The time required to select and evaluate a target business and to structure and complete our initial Business Combination, and the costs associated with this process, are not currently ascertainable with any degree of certainty. Any costs incurred with respect to the identification and evaluation of a prospective target business with which our Business Combination is not ultimately completed will result in our incurring losses and will reduce the funds we can use to complete another Business Combination.

 

Ability to Extend Time to Complete Business Combination

 

If we anticipate that we may not be able to consummate our initial Business Combination by March 14, 2023, we may, but are not obligated to, if requested by the Sponsor or its affiliates, extend the period of time to consummate a Business Combination up to nine (9) times by an additional one month each time for a total of up to 9 months until December 14, 2023 (the “Paid Extension Period”), affording the Company up to December 14, 2023 to complete our initial Business Combination (the “Completion Period”). Public stockholders will not be offered the opportunity to vote on or redeem their shares if we choose to make any such Paid Extension Period.

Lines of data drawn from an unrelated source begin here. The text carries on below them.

Computed values

| Crystal | Space group | System | Method | Remark | Result |
|---|---|---|---|---|---|
| hexagonal La$_2$O$_3$ | - | Na on the La site ($\mathrm{Na_{La}}$) | DD-RSH-CAM | this charge state isn't settled | distance from the Na atom to its nearest neighbour, O (charge +1) 2.21 Å; displacement of the Na atom from the lattice site (charge +1) 0.53 Å; distance from the Na atom to its nearest neighbour, O (charge 0) 2.26 Å; displacement of the Na atom from the lattice site (charge 0) 0.36 Å; distance from the Na atom to its nearest neighbour, O (charge -2) 2.33 Å; displacement of the Na atom from the lattice site (charge -2) 0.17 Å |
| β-Si3N4 | P63/m | Hg on Si's site, in its lowest form at each charge | DD-r2SCAN | the supercell may bias an open shell's anisotropy; not checked against measurements | lowest principal value of the elastic dipole (positive if it expands the crystal) (charge -1, Fermi level at the valence band top) 17.0 eV; middle principal value of the elastic dipole (positive if it expands the crystal) (charge -1, Fermi level at the valence band top) 29.8 eV; highest principal value of the elastic dipole (positive if it expands the crystal) (charge -1, Fermi level at the valence band top) 30.4 eV |
| an isolated pair of neutral C and S atoms | - | lowest electronic state found, head-on collision, by centre-of-mass energy | scalar-relativistic LDA | not checked against measurements; the basis may hold a barely bound electron too tightly | distance of closest approach (at 3000 eV) 0.1726 Å |
| single Cu adatom on a coherently strained Al bilayer on a substrate of Ru(0001) | - | - | r2SCAN+rVV10 | the adatom is metastable, as it's lower once it enters or rearranges the surface; probably depends on the cell's size; the added element's arrangement is assumed | energy change on exchange with a surface atom -2.791 eV |
| elementary step Ta(NH$_2$)I* → Ta(NH$_2$)* + I* on the N-terminated (10-11) surface of ε-phase TaN | - | - | r2SCAN+rVV10//rev-vdW-DF2 | the same calculation in rev-vdW-DF2 missed its lab check | activation barrier from the adsorbed reactant 0.19 eV |
| Hf$_{0.5}$Zr$_{0.5}$O$_2$ in the tetragonal P42/nmc phase | - | epitaxial constraint: polar phase (001), biaxial strain -3%, orientation of lowest energy for this phase, 1 SQS, Hf$_{16}$Zr$_{16}$O$_{64}$ | DFT-PBEsol | the same calculation in r2SCAN+rVV10 missed its lab check | mean static permittivity (at fixed strain) 46.7; static permittivity normal to the film (at fixed strain, with its fourfold axis along the film's normal) 18.4; lowest principal static permittivity (at fixed strain) 18.4; middle principal static permittivity (at fixed strain) 53.2; highest principal static permittivity (at fixed strain) 68.4 |
| reaction CH2N(CH2)CHCH* → CH2NCH2* + C2H2* on δ-Ni2Si(100) | - | - | non-spin-polarized r2SCAN+rVV10//rev-vdW-DF2 in VASP | the same calculation in rev-vdW-DF2 missed its lab check; these minima needn't be the lowest | forward barrier from the local minimum just before the transition state 1.053 eV; reverse barrier from the local minimum just after the transition state 0.994 eV |
| bare α-Al2O3(0001) | - | surface Al atom (bonded to 6 O; 1.0 Å below the surface's top heavy atom; one of 7 alike) | PBEsol ΔSCF on r2SCAN+rVV10 geometries | - | core-level Al 2p3/2 binding-energy shift (relative to the substrate's own line) -0.47 eV |
| the reaction RuO2* → RuO* + O* on Al-terminated RuAl(100) | - | - | r2SCAN+rVV10//rev-vdW-DF2 | this method puts whole depositions too far uphill | reaction energy (each species adsorbed separately) 0.44 eV |
| the gas-phase dissociation SnH2(NCMe)⁻ (in loosely held pieces) → SnH2⁻ + MeCN | - | NCMe: acetonitrile | ωB97M-V//ωB97X-D3(BJ) | not checked against measurements | dissociation energy at 0 K 0.47 eV |
| a-InGaZnO (In:Ga:Zn = 2:1:1) | - | O vacancy (charge +1; the missing O was bonded to 1 In, 1 Ga and 1 Zn; nearest metals Zn at 1.7 Å, Ga at 2.0 Å, In at 2.2 Å, Ga at 2.8 Å and Zn at 3.5 Å) | DFT-r2SCAN | not checked against measurements; a learned potential made the glass; it may ionize in a larger cell; this form is never the stable one in HSE06 | standard deviation of the whole ESR pattern from In, Ga and H hyperfine splittings 50.3 mT; standard deviation of the whole ESR pattern from In, Ga and H hyperfine splittings (without the nucleus that adds most) 12.9 mT; participation ratio of the spin (as a share of a cell of about 170 atoms) 0.058 |
| homogeneous gas-phase protolytic reaction between ZrCl$_4$ and N$_2$H$_4$ producing Zr(NH$_2$NH)Cl$_3$ and HCl | - | - | PW6B95-D3(BJ)//ωB97X-D3(BJ) | the same calculation in ωB97M-V missed its lab check on activation energies; the saddle lies below the separated products | activation enthalpy at 298 K (from separated reactants, singlet path) 15.8 kJ/mol |
| gas-phase reaction NBr3 → NBr2 + Br | - | - | PBE0-D3(BJ) | not checked against measurements | bond dissociation enthalpy at 298 K 105.2 kJ/mol; reaction entropy at 298 K and 1 bar 138 J/(mol K) |
| 4H-SiC | P63mc | Cu on Si's site, on the hexagonal site of Si, net spin 3 μB at charge 0 and 2 μB at charge -1 | DD-r2SCAN | - | mass-weighted displacement ΔQ between the charge states (0/-1) 0.79 amu^½ Å; largest displacement of an atom between the charge states (0/-1) 0.06 Å |
| InGaZnO$_4$ in a low-density amorphous state at 5.24 g/cm³ | - | In atom (bonded to 5 O; 3.49 Å from the defect) at an O vacancy holding two H (charge +2; as one H on metal and a hydroxyl; the missing O was bonded to 2 Ga and 1 Zn; nearest metals Ga at 1.9 Å, Ga at 1.9 Å, Zn at 2.6 Å, In at 3.6 Å and Ga at 3.8 Å) | LAK on r2SCAN geometries | such values missed their lab check, which had only other elements; a learned potential made the glass | quadrupole coupling C_Q of ¹¹⁵In -245 MHz |
| electron-impact ion-pair formation from gas-phase TiO(OH) giving Ti(OH)⁺ and O⁻ | - | - | PBE0-D3(BJ)//ωB97X-D3(BJ) | not checked against measurements; an electronic state is unsure | thermochemical threshold energy at 0 K 11.74 eV |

Pursuant to the terms of our Charter and the trust agreement entered into between us and our Trust Agent, in order to avail ourselves of the Paid Extension Period to consummate our initial Business Combination, the Sponsor or its affiliates or designees, upon five days advance notice prior to the applicable deadline, must deposit into the Trust Account a Monthly Extension Payment of $227,730.875 ($0.0625 per share in either case), on or prior to the date of the applicable deadline. Any Monthly Extension Payment would be made in the form of a loan. If we complete our initial Business Combination, we would repay such loaned amounts out of the proceeds of the Trust Account released to us. In addition, such Monthly Extension Payments may be convertible into Private Warrants of the post Business Combination entity at a price of $1.00 per warrant at the option of the lender.   If we do not complete a Business Combination, we will not repay such Monthly Extension Payments. We intend to issue a press release announcing the deposit of funds promptly after such funds are deposited into the Trust Account. The Sponsor and its affiliates or designees are not obligated to fund the Trust Account to extend the time for us to complete our initial Business Combination. Our public stockholders will not be entitled to vote or redeem their shares in connection with any such paid extension. As a result, we may effect such Paid Extension Period even though a majority of our public stockholders do not support such extension and will not be able to redeem their shares in connection therewith.

 

Sources of Target Businesses

 

We expect to receive a number of transaction opportunities as a result of the business relationships, direct outreach, and deal sourcing activities of our management team. In addition to this deal flow, we anticipate that target business candidates will be brought to our attention from various unaffiliated sources, including investment banking firms, consultant s, accounting firms, private equity groups, large business enterprises, and other market participants. These sources may also introduce us to target businesses in which they think we may be interested on an unsolicited basis, since many of these sources will have read the final prospectus of our initial public offering, filed with the U.S. Securities & Exchange Commission on June 10, 2022 (File No. 333-263477, the “Prospectus”) and know what types of businesses we are targeting. Our founders, as well as their affiliates, may also bring to our attention target business candidates that they become aware of through their business contacts as a result of formal or informal inquiries or discussions they may have, as well as attending trade shows or conventions. Some of our officers, directors, and advisors may enter into employment or consulting agreements with the post-transaction company following our initial Business Combination. The presence or absence of any such fees or arrangements will not be used as a criterion in our selection process of an acquisition candidate. In no event will the Sponsor or any of our existing officers or directors, or any entity with which they are affiliated, be paid any finder’s fee, consulting fee, advisory fee or other compensation prior to, or for any services they render in order to effectuate, the completion of our initial Business Combination (regardless of the type of transaction that it is) although we may consider cash or other compensation to officers or advisors we may hire subsequent to the IPO to be paid either prior to or in connection with our initial Business Combination. We have agreed to reimburse our founders for any out-of-pocket expenses related to identifying, investigating and completing an initial Business Combination.

 

We are not prohibited from pursuing an initial Business Combination with a Business Combination target that is affiliated with our founders or advisors or making the acquisition through a joint venture or other form of shared ownership with our officers, directors or advisors. In the event we seek to complete our initial Business Combination with a Business Combination target that is affiliated with our founders or advisors, we, or a committee of independent directors, would obtain an opinion from an independent investment banking firm which is a member of FINRA or an independent accounting firm that such an initial Business Combination is fair to our company from a financial point of view. We are not required to obtain such an opinion in any other context. As more fully discussed in the section of this report entitled “Directors, Executive Officers and Corporate Governance — Conflicts of Interest,” if any of our officers or directors becomes aware of a Business Combination opportunity that falls within the line of business of any entity to which he or she has pre-existing fiduciary or contractual obligations, he or she may be required to present such Business Combination opportunity to such entity prior to presenting such Business Combination opportunity to us.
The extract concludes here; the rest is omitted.